By Irene Gaitirira
Published April 14, 2016
United Nations Organisation (UN) is yet to acknowledge new sex abuse cases by its peacekepers in Central Africa a week after receiving information on 41 new cases from its own United Nations peacekeeping mission in the Central African Republic (MINUSCA).
AIDS-Free World, an advocacy organisation that says it seeks to “end impunity for sexual exploitation and abuse by UN peacekeeping personnel” through its Code Blue campaign, reads “the culture of suppression of information” in UN’s action.
In a media statement released on April 13, 2016, AIDS-Free World laments that UN headquarters learned on April 7, 2016 about 41 new allegations of peacekeeper sexual abuse of women and girls”; yet the inter-governmental organisation has consistently evaded the issue in its press briefing over the past eight days.
The information to UN headquarters, AIDS-Free World says, was sent during the visit to Central Africa Republic of UN Special Coordinator Jane Holl Lute.
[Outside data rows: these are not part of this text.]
Simulation summary

The reaction O-[C3H9Si]* + Ru(EtCp)2 → O-Ru(EtCp)* + [C3H9Si]EtCp (Ru(EtCp)2 = bis(ethylcyclopentadienyl)ruthenium) at a full inhibitor layer of hexamethyldisilazane (bound by SiMe3(NHSiMe3) + H* → SiC3H9* + SiC3H11N; 2.8 per nm²), less one molecule per cell, on amorphous SiO2 with 4.1 OH per nm² (1.45 nm² cell, gas at 10 Pa) was studied in transition-state theory on rev-vdW-DF2//r2SCAN+rVV10 (remark: not checked against measurements; a higher saddle may lie on the way; from a constrained structure, not a true saddle; one patch of a glass that a learned potential made; the separated products may be too high; the slab has a lower form; with estimated vibrations), where its log10 of the net rate per site in s⁻¹ at 150 °C, ignoring competing reactions equals -42.3, its log10 of the net rate per site in s⁻¹ at 250 °C, ignoring competing reactions equals -34.8 and its log10 of the net rate per site in s⁻¹ at 350 °C, ignoring competing reactions equals -29.7.
The reaction [C5H14NSi]* + InMe3 → Me* + [C5H14NSi]InMe2* (InMe3 = trimethylindium) at a full inhibitor layer of (dimethylamino)trimethylsilane (bound by SiMe3(NMe2) → SiC5H14N* + ½ H2; 2.0 per nm²) on bare Mo(110) (1.54 nm² cell, gas at 10 Pa) was studied in transition-state theory on rev-vdW-DF2//r2SCAN+rVV10 (remark: not checked against measurements; from a constrained structure, not a true saddle; the product can fall back, so it assumes a further step that takes 1 s; with estimated vibrations), where its log10 of the net rate per site in s⁻¹ at 150 °C, ignoring competing reactions equals -17.7, its log10 of the net rate per site in s⁻¹ at 250 °C, ignoring competing reactions equals -17.2 and its log10 of the net rate per site in s⁻¹ at 350 °C, ignoring competing reactions equals -16.7.
The reaction CH3O3S* + H2O → MeSO3H + OH* at a full inhibitor layer of methanesulfonic acid (bound by MeSO3H → CH3SO3* + ½ H2; 6.1 per nm²) on clean tungsten (110) surface (1.48 nm² supercell, gas pressure 10 Pa) was studied in transition-state theory on optB88-vdW//r2SCAN+rVV10 (remark: r2SCAN+rVV10 missed its lab check on layers' densities and losses; a higher saddle may lie on the way; a lower path may exist; includes a rearrangement of the surface; the loss may only thin the layer; the top comes before the co-reactant splits), where its log10 of the net rate per site in s⁻¹ at 150 °C, ignoring competing reactions equals -10.9, its log10 of the net rate per site in s⁻¹ at 250 °C, ignoring competing reactions equals -6.4, its log10 of the net rate per site in s⁻¹ at 350 °C, ignoring competing reactions equals -4.6 and its log10 of the net rate per site in s⁻¹ at 450 °C, ignoring competing reactions equals -3.8.
Within transition-state theory on rev-vdW-DF2//r2SCAN+rVV10, the reaction O-H* + SiMe3(NMe2) → O-SiMe3* + HNMe2 (SiMe3(NMe2) = (dimethylamino)trimethylsilane) on a-Al<sub>2</sub>O<sub>3</sub> with an OH site density of 7.2 sites/nm² (1.11 nm² supercell, gas pressure 10 Pa) (remark: this method missed its lab check on sticking probabilities; a higher saddle may lie on the way; one patch of a glass that a learned potential made; the saddle may be that of another motion; the slab has a lower form) is found to have a log10 of the net rate per site in s⁻¹ at 150 °C, ignoring competing reactions of -1.0, a log10 of the net rate per site in s⁻¹ at 250 °C, ignoring competing reactions of -1.4, a log10 of the net rate per site in s⁻¹ at 350 °C, ignoring competing reactions of -1.6 and a log10 of the net rate per site in s⁻¹ at 450 °C, ignoring competing reactions of -1.8.
Within transition-state theory on r2SCAN+rVV10, the reaction N-H* + SiMe3(NMe2) → N-SiMe3* + HNMe2 (SiMe3(NMe2) = (dimethylamino)trimethylsilane) on non-crystalline Si<sub>3</sub>N<sub>4</sub> with 4.3 surface NH<sub>2</sub> and 4.3 surface NH per square nanometer (1.16 nm² supercell, gas pressure 10 Pa) (remark: this method missed its lab check on sticking probabilities; its edge-sharing tetrahedra may be unusually reactive; one patch of a glass that a learned potential made; the slab has a lower form) is found to have a log10 of the net rate per site in s⁻¹ at 150 °C, ignoring competing reactions of -10.9, a log10 of the net rate per site in s⁻¹ at 250 °C, ignoring competing reactions of -9.2, a log10 of the net rate per site in s⁻¹ at 350 °C, ignoring competing reactions of -8.1 and a log10 of the net rate per site in s⁻¹ at 450 °C, ignoring competing reactions of -7.3.
Within transition-state theory on optB88-vdW//r2SCAN+rVV10, the reaction O-H* + Hf(NO3)4 → O-Hf(NO3)3* + HNO3 on a-HfO<sub>2</sub> with an OH site density of 6.7 sites/nm² (1.19 nm² supercell, gas pressure 10 Pa) (remark: r2SCAN+rVV10 missed its lab check on sticking probabilities; a lower, reacted state exists; one patch of a glass that a learned potential made) is found to have a log10 of the net rate per site in s⁻¹ at 150 °C, ignoring competing reactions of 2.5, a log10 of the net rate per site in s⁻¹ at 250 °C, ignoring competing reactions of 3.9, a log10 of the net rate per site in s⁻¹ at 350 °C, ignoring competing reactions of 4.0 and a log10 of the net rate per site in s⁻¹ at 450 °C, ignoring competing reactions of 4.0.
Within transition-state theory on r2SCAN+rVV10, the reaction [C6H5N]H* + HfCl4 → [C6H5N]HfCl3* + HCl at a full inhibitor layer of aniline (bound by aniline → C6H6N* + ½ H2; 4.5 per nm²), less one molecule per cell, on clean TiN(100) (1.78 nm² supercell, gas pressure 10 Pa) (remark: not checked against measurements; from a constrained structure, not a true saddle; the products lie above the transition state; with estimated vibrations) is found to have a log10 of the net rate per site in s⁻¹ at 150 °C, ignoring competing reactions of -8.5, a log10 of the net rate per site in s⁻¹ at 250 °C, ignoring competing reactions of -6.6 and a log10 of the net rate per site in s⁻¹ at 350 °C, ignoring competing reactions of -5.2.
Within transition-state theory on rev-vdW-DF2//r2SCAN+rVV10, the reaction RuO4 → RuO3* + O* at a full inhibitor layer of (dimethylamino)trimethylsilane (bound by SiMe3(NMe2) → SiC5H14N* + ½ H2; 1.9 per nm²), less one molecule per cell, on clean ruthenium (0001) surface (1.57 nm² supercell, gas pressure 10 Pa) (remark: not checked against measurements; an unconfirmed saddle; its electronic state is in doubt; with estimated vibrations) is found to have a log10 of the net rate per site in s⁻¹ at 150 °C, ignoring competing reactions of 4.3, a log10 of the net rate per site in s⁻¹ at 250 °C, ignoring competing reactions of 4.3 and a log10 of the net rate per site in s⁻¹ at 350 °C, ignoring competing reactions of 4.2.
Within transition-state theory on ωB97M-V//r2SCAN+rVV10, the reaction O-H* + Ru(dmbd)(CO)3 → O-Ru(CO)3(dmbd·H)* (Ru(dmbd)(CO)3 = tricarbonyl(2,3-dimethylbutadiene)ruthenium) on hydroxylated m-ZrO<sub>2</sub>(-111), bridging OH coverage 4.5 nm⁻² (1.33 nm² supercell, gas pressure 10 Pa) (remark: r2SCAN+rVV10 missed its lab check on sticking probabilities; a higher saddle may lie on the way; a lower path may exist; the product can fall back, so it assumes a further step that takes 1 s; with estimated vibrations) is found to have a log10 of the net rate per site in s⁻¹ at 150 °C, ignoring competing reactions of -12.7, a log10 of the net rate per site in s⁻¹ at 250 °C, ignoring competing reactions of -13.2, a log10 of the net rate per site in s⁻¹ at 350 °C, ignoring competing reactions of -13.7 and a log10 of the net rate per site in s⁻¹ at 450 °C, ignoring competing reactions of -14.0.
The reaction Hf(NEtMe)4 → Hf(NEtMe)3* + NEtMe* (Hf(NEtMe)4 = tetrakis(ethylmethylamido)hafnium) at a full inhibitor layer of 3-hexyne (bound by hexyne → C6H9* + ½ H2; 2.7 per nm²), less one molecule per cell, on clean copper (111) surface (1.48 nm² supercell, gas pressure 10 Pa) was studied in transition-state theory on r2SCAN+rVV10 (remark: not checked against measurements; the inhibitors move aside, over an unknown barrier; the product can fall back, so it assumes a further step that takes 1 s; with estimated vibrations), where its log10 of the net rate per site in s⁻¹ at 150 °C, ignoring competing reactions equals -21.6, its log10 of the net rate per site in s⁻¹ at 250 °C, ignoring competing reactions equals -20.7 and its log10 of the net rate per site in s⁻¹ at 350 °C, ignoring competing reactions equals -20.0.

It questions why a video in which Lute discusses ‘top priorities’ on April 8, 2016 doesn’t say anything about the new cases; yet “Ms Lute had the information of these 41 new cases when the video was made. Where is the transparency? It’s quite a commentary on the way in which the UN works when the coordinator becomes the lead dissembler.”
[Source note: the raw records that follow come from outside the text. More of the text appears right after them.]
First-principles data

* periclase (magnesium monoxide): r²SCAN Poisson's ratio (Hill average) 0.182, longitudinal speed of sound in a polycrystal 9.900 km/s, transverse speed of sound in a polycrystal 6.175 km/s, elastic Debye temperature 965.8 K; vs experiment: Poisson's ratio = 0.18 (298 K), longitudinal speed of sound = 9.708 km/s (rock salt, 298 K, Hill average of single-crystal elastic constants, ultrasonic pulse), transverse speed of sound = 6.041 km/s (periclase, 298 K, isotropic average from single crystal, ultrasonic interferometry), Debye temperature = 945 K (300 K, from elastic constants)
* manganese(IV) oxide (MnO₂) in Fd-3m, No. 227: r²SCAN (remark: not the ground state) Poisson's ratio (Hill average) 0.233, longitudinal speed of sound in a polycrystal 6.989 km/s, transverse speed of sound in a polycrystal 4.122 km/s, elastic Debye temperature 614.3 K
* SnCl4 in P-43m: DFT-LDA Poisson's ratio (Hill average) 0.277
* Mg₄O₈SiSn in F-43m, No. 216: DFT-LDA Poisson's ratio (Hill average) 0.285, longitudinal speed of sound in a polycrystal 7.994 km/s, transverse speed of sound in a polycrystal 4.383 km/s, elastic Debye temperature 670.1 K
* B1 indium mononitride, in the ZrN lattice: GGA-PBEsol Poisson's ratio (Hill average) 0.275, longitudinal speed of sound in a polycrystal 6.688 km/s, transverse speed of sound in a polycrystal 3.723 km/s, elastic Debye temperature 542.1 K; vs experiment: unstrained InN (P63mc): Debye temperature = 674 K (300 K)
* cesium hexaiodozirconate (Cs₂ZrI₆) in Fm-3m, No. 225: GGA-PBE Poisson's ratio (Hill average) 0.276, longitudinal speed of sound in a polycrystal 1.760 km/s, transverse speed of sound in a polycrystal 0.979 km/s, elastic Debye temperature 88.82 K
* CaIn in Pm-3m, No. 221: GGA-PBEsol Poisson's ratio (Hill average) 0.250, longitudinal speed of sound in a polycrystal 3.829 km/s, transverse speed of sound in a polycrystal 2.211 km/s, elastic Debye temperature 242.6 K
* Hf₂N₄Si in Fd-3m, No. 227, in the Ge₂SiN₄ lattice: GGA-PBEsol Poisson's ratio (Hill average) 0.379, longitudinal speed of sound in a polycrystal 7.976 km/s, transverse speed of sound in a polycrystal 3.523 km/s, elastic Debye temperature 561.1 K
* Cl₆CsHfRb in F-43m, No. 216: GGA-PBE Poisson's ratio (Hill average) 0.283, longitudinal speed of sound in a polycrystal 2.114 km/s, transverse speed of sound in a polycrystal 1.163 km/s, elastic Debye temperature 120.4 K
* diamond cubic Si in Fd-3m: rSCAN Poisson's ratio (Hill average) 0.211, Vickers hardness (empirical estimate) 10.53 GPa, longitudinal speed of sound in a polycrystal 9.047 km/s, transverse speed of sound in a polycrystal 5.478 km/s, elastic Debye temperature 663.2 K; vs experiment: Poisson's ratio = 0.28 (diamond cubic, 300 K, (100) orientation), Knoop hardness = 1150 kgf/mm² (diamond, 300 K), longitudinal speed of sound = 9 km/s (cubic), transverse speed of sound = 5.84 km/s (approximate, anisotropic), Debye temperature = 625 K (approximate value)
* Cl₆HfNb in Fm-3m, No. 225: RPBE Poisson's ratio (Hill average) 0.289, longitudinal speed of sound in a polycrystal 5.075 km/s, transverse speed of sound in a polycrystal 2.765 km/s, elastic Debye temperature 294.7 K
* rock-salt lead monotelluride: DFT-LDA Poisson's ratio (Hill average) 0.236, longitudinal speed of sound in a polycrystal 3.233 km/s, transverse speed of sound in a polycrystal 1.901 km/s, elastic Debye temperature 197.4 K; vs experiment: Poisson's ratio = 0.26, longitudinal speed of sound = 2900 m/s, or 2.9 km/s (NaCl type), transverse speed of sound = 1610 m/s (300 K, ultrasonic pulse-echo), Debye temperature = 130 K (calorimetric, average over 20-260 K)
* gray tin (elemental tin): GGA-PBEsol Poisson's ratio (Hill average) 0.279, Vickers hardness (empirical estimate) 3.324 GPa, longitudinal speed of sound in a polycrystal 3.556 km/s, transverse speed of sound in a polycrystal 1.968 km/s, elastic Debye temperature 200.2 K; vs experiment: Debye temperature = 210 K (gray); Sn (I41/amd): longitudinal speed of sound = 3390 m/s (polycrystal), transverse speed of sound = 1.67 km/s (298 K, rolled); Sn (bct, I41/amd): Vickers hardness = 5 kgf/mm² (annealed); Sn (beta (white tin), I41/amd): Poisson's ratio = 0.33
* C₇Si in P-43m, No. 215: GGA-PBE Poisson's ratio (Hill average) 0.121, Vickers hardness (empirical estimate) 51.02 GPa, longitudinal speed of sound in a polycrystal 15.25 km/s, transverse speed of sound in a polycrystal 10.02 km/s, elastic Debye temperature 1715 K
* rock-salt muriate of potash: GGA-PBE Poisson's ratio (Hill average) 0.259, longitudinal speed of sound in a polycrystal 3.882 km/s, transverse speed of sound in a polycrystal 2.216 km/s, elastic Debye temperature 229.8 K; vs experiment: Poisson's ratio = 0.29 (rocksalt), longitudinal speed of sound = 3.93 km/s (from the elastic moduli and density), transverse speed of sound = 2.178 km/s (NaCl structure, polycrystal, derived from elastic constants and density, VRH average), Debye temperature = 227 K (from elastic constants)
* α-dilithium oxide: GGA-PBE Poisson's ratio (Hill average) 0.172, longitudinal speed of sound in a polycrystal 9.126 km/s, transverse speed of sound in a polycrystal 5.746 km/s, elastic Debye temperature 922.2 K
* zinc-blende hafnium(IV) carbide: LAK Poisson's ratio (Hill average) 0.360; vs experiment: HfC (Fm-3m): Poisson's ratio = 0.18 (298 K)
* zinc-blende cadmium(II) telluride in F-43m, No. 216: WC Poisson's ratio (Hill average) 0.347, longitudinal speed of sound in a polycrystal 3.229 km/s, transverse speed of sound in a polycrystal 1.564 km/s, elastic Debye temperature 161.6 K; vs experiment: Poisson's ratio = 0.4, longitudinal speed of sound = 3.35 km/s (zincblende), transverse speed of sound = 1.7 km/s (zincblende, 300 K), Debye temperature = 160 K (zincblende, calorimetric, low-temperature limit)
* cubic perovskite lead metastannate, at 5 GPa: rVV10 Poisson's ratio (Hill average) 0.281, longitudinal speed of sound in a polycrystal 5.679 km/s, transverse speed of sound in a polycrystal 3.133 km/s, elastic Debye temperature 434.2 K
* C₄Hf₃V in Pm-3m, No. 221: GGA-PBEsol Poisson's ratio (Hill average) 0.207, longitudinal speed of sound in a polycrystal 6.694 km/s, transverse speed of sound in a polycrystal 4.066 km/s, elastic Debye temperature 591.9 K
* cubic perovskite magnesium titanium trioxide: PBE+U Poisson's ratio (Hill average) 0.293, longitudinal speed of sound in a polycrystal 9.153 km/s, transverse speed of sound in a polycrystal 4.951 km/s, elastic Debye temperature 732.6 K; vs experiment: MgTiO3 (R-3): Debye temperature = 687 K (from elastic constants, from the density and sound velocities measured by Liebermann); MgTiO3 (ilmenite structure, R-3): longitudinal speed of sound = 8.38 km/s (polycrystal), transverse speed of sound = 4.49 km/s (polycrystal)
* double perovskite caesium silver indium bromide: r²SCAN Poisson's ratio (Hill average) 0.317
* SC16 aluminium arsenide: GGA-PBEsol Poisson's ratio (Hill average) 0.255, Vickers hardness (empirical estimate) 6.348 GPa, longitudinal speed of sound in a polycrystal 5.629 km/s, transverse speed of sound in a polycrystal 3.229 km/s, elastic Debye temperature 387.1 K; vs experiment: AlAs (F-43m): Poisson's ratio = 0.27, Knoop hardness = 5 GPa, longitudinal speed of sound = 5.7 km/s (approximate, derived from GaAs/AlAs superlattice line frequencies with elastic model, along growth axis, Raman folded acoustic phonons); AlAs (cubic, F-43m): Debye temperature = 417 K (300 K)
* Sn3As4 in P-43m: GGA-PBEsol Poisson's ratio (Hill average) 0.272, longitudinal speed of sound in a polycrystal 3.600 km/s, transverse speed of sound in a polycrystal 2.016 km/s, elastic Debye temperature 221.4 K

At the daily press briefing on April 7, AIDS-Free World says, “Deputy Spokesman Farhan Haq told journalists who requested further details regarding over 100 reports of sexual abuse in CAR disclosed by Code Blue on March 30, 2016” that “I don’t have any update for you today, but as we get more information from our peacekeeping and field support counterparts, we’ll certainly relay those on to you.”
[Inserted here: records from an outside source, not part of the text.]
Computed values

Crystal; Space group; System; Method; Remark; Result
WMo4Ge10; Fmmm; (001) surface, 11.7 Å film; HSEsol; -; electronic DOS in a window of about ±0.2 eV centered on the Fermi energy 0.491 states/eV per atom
Ti5Se4; I4/m; Na substituting for Ti (7-fold site), 10% Na; r²SCAN; -; "lattice parameter c 3.581 Å; average bond length at the dopant site (7 nearest neighbors) 2.806 Å; ΔV/V (per-atom volumes) 5.281 %"
MgCd2ZnSe4; P3m1, #156; bismuth on the selenium site (Bi_Se) (next to 3 Mg and 1 Zn), 1 in 16; r²SCAN; doubtful: the moment doesn't fit the electron count, so bands are partly filled on this k-mesh; "net spin magnetic moment per cell 0.778 μB; highest spin magnetic moment among all atomic sites 0.216 μB"
Sr3SnGe2F18; Immm, #71; -; WC; doubtful: it includes the strain energy of another functional's geometry; SrSnF6–SrGeF6 mixing energy (Fm-3m endmembers as reference) 3.729 meV atom⁻¹
GaAl3As2Sb2; P-4m2, #115; neutral gallium self-interstitial (Ga_i), 32-atom cell; r²SCAN; -; maximum host-atom displacement 0.158 Å
InSiTe3; -; neutral In vacancy in a sheet, 30-atom cell, from the pure elements; GGA-PBEsol; doubtful; defect formation energy 2.87 eV
BaPtGa2; R-3m, #166; yttrium on the barium site (Y_Ba), 1 in 8; GGA-PBEsol; -; electronic DOS in a window of about ±0.4 eV centered on the Fermi energy 0.661 states/eV per atom
Sn3Ge5SeTe7; P1, #1; phosphorus on the tellurium site (P_Te) (site 2 of 7), 1 in 14; PET-OMAD-S (machine-learned potential); -; substitution energy 0.49 eV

Simulation summary

Within SevenNet-l3i5+D3(BJ) (machine-learned potential), ordered In₀.₄Al₀.₆As [C2] ((001) in-plane biaxial strain of -1%) is found to have an energy relative to the unstrained cell of 1.509 meV/atom and a mean in-plane stress, positive in tension of -0.959 GPa.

Calculated properties

- fluorite-type PtGa2 (Fm-3m): DFT-PBEsol electronic DOS in a window of about ±0.2 eV centered on the Fermi energy 0.378 states/eV per atom, mean carrier speed at the Fermi energy 10.62 10⁵ m/s, direction-averaged Drude plasma frequency 8.244 eV, (ρλ)_avg over directions 8.107 10⁻¹⁶ Ω m²
- ordered Ga0.5Al0.5N (No. 160), +1.6% isotropic strain within the (0001) plane: DFT-PBEsol theoretical minimum direct band gap 2.481 eV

Calculated properties

| Compound | Symmetry | System | Functional | Remark | Mean atomic volume [Å^3/atom] | experiment |
|---|---|---|---|---|---|---|
| keatite (SiO$_{2}$) | P4$_{3}$2$_{1}$2, No. 96 | -4.5% [110] uniaxial strain | PET-OMat-S (machine-learned potential) | - | 14.5 | unstrained SiO2 (P41212): volume = 13.34 Å³/atom (diffraction) |
| Ga3 Pt2 Y2 | C2/m, No. 12 | - | SevenNet-l3i5 (machine-learned potential) | - | 19.4 | - |
| La4 Ni1 O8 | Cmmm, No. 65 | - | PET-OMAD-S (machine-learned potential) | - | 13.7 | - |
| Fe3 Sn1 | P6$_{3}$/mmc, No. 194 | - | DFT-PBEsol | - | 13.2 | volume = 13.98 Å³/atom (diffraction) |
| Ge1 Mn3 | Pm$\bar{3}$m, No. 221 | -1.5% [001] uniaxial strain | DFT-r2SCAN | doubtful | 13.5 | - |
| Al1 O1 | Imm2, No. 44 | -3% isotropic strain within the (010) plane | DFT-r2SCAN | - | 14.0 | - |
| LaYSbBi | R3m | -2% uniaxial strain along [11-20] | DFT-PBEsol | - | 31.6 | - |
| scotlandite (PbSO$_{3}$) | - | - | DFT-r2SCAN | - | 14.7 | volume = 14.77 Å³/atom (diffraction) |
| Rh1 V1 | P4/mmm, No. 123 | under an applied pressure of 6 GPa | SCAN | - | 13.0 | Rh1 V1 (P4/mmm) at ambient pressure: volume = 13.58 Å³/atom (diffraction) |
| Fe1 Na2 O4 Tl1 | P2/m, No. 10 | - | DFT-r2SCAN | - | 12.0 | - |
| Ba1 O3 Sn1 | R$\bar{3}$, No. 148 | under an applied pressure of 10 GPa | mBEEF | - | 15.0 | Ba1 O3 Sn1 (Pm-3m) at ambient pressure: volume = 13.87 Å³/atom (diffraction) |
| Ru2Ta2C3 | C2/m | - | HSE03 | - | 11.6 | - |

First-principles data

PET-OMat-S (machine-learned potential) gives ordered Ga0.25Al0.75P0.5Sb0.5 in No. 8 (ε_biax = +3% in the (001) plane, all other strains zero) an E_strain of 18.65 meV per atom and an average in-plane stress (tensile positive) of 3.721 GPa.
SevenNet-0+D3(BJ) (machine-learned potential) predicts that ordered Cu3VS2Te0.5Se1.5 in No. 8 (ε_biax = +1% in the (001) plane, all other strains zero) has an E_strain of 1.239 meV per atom and an average in-plane stress (tensile positive) of 0.959 GPa.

On April 11, Spokesman Stéphane Dujarric said “We hope to share more details with you as soon as we can.”
Terming the statements of Lute, Haq and Dujarric’s as ‘deeply disappointing’ and as ‘exercises in evasion’ AIDS-Free World says “It’s clear that the culture of suppression of information is still alive and well at UN headquarters.”
AIDS-Free World says the cable sent to UN headquarters on April 7 stated, among other things, that all the alleged victims were women and girls; that food, including rations, and money was exchanged for sex, often with promises of marriage; and that numerous allegations of rapes – when victims went to collect water or when they approached international forces to sell fruit (a pattern of raping closely reminiscent of Darfur).
“With every new piece of sordid information it becomes clear that the UN itself is clearly unable to handle sexual exploitation and abuse in peacekeeping operations. There is no plan, and there is absolutely no leadership. We are persuaded that the only answer is to take management of sexual exploitation and abuse reports out of the hands of the United Nations Secretariat entirely, and place it in the hands of an external, expert oversight panel, chosen from and responsible to the Member States. When the panel, over the course of two to three years, working in real time, has cleaned up the morass of sexual exploitation and abuse, in every particular, then and only then can the responsibility be returned to the UN,” AIDS-Free World says.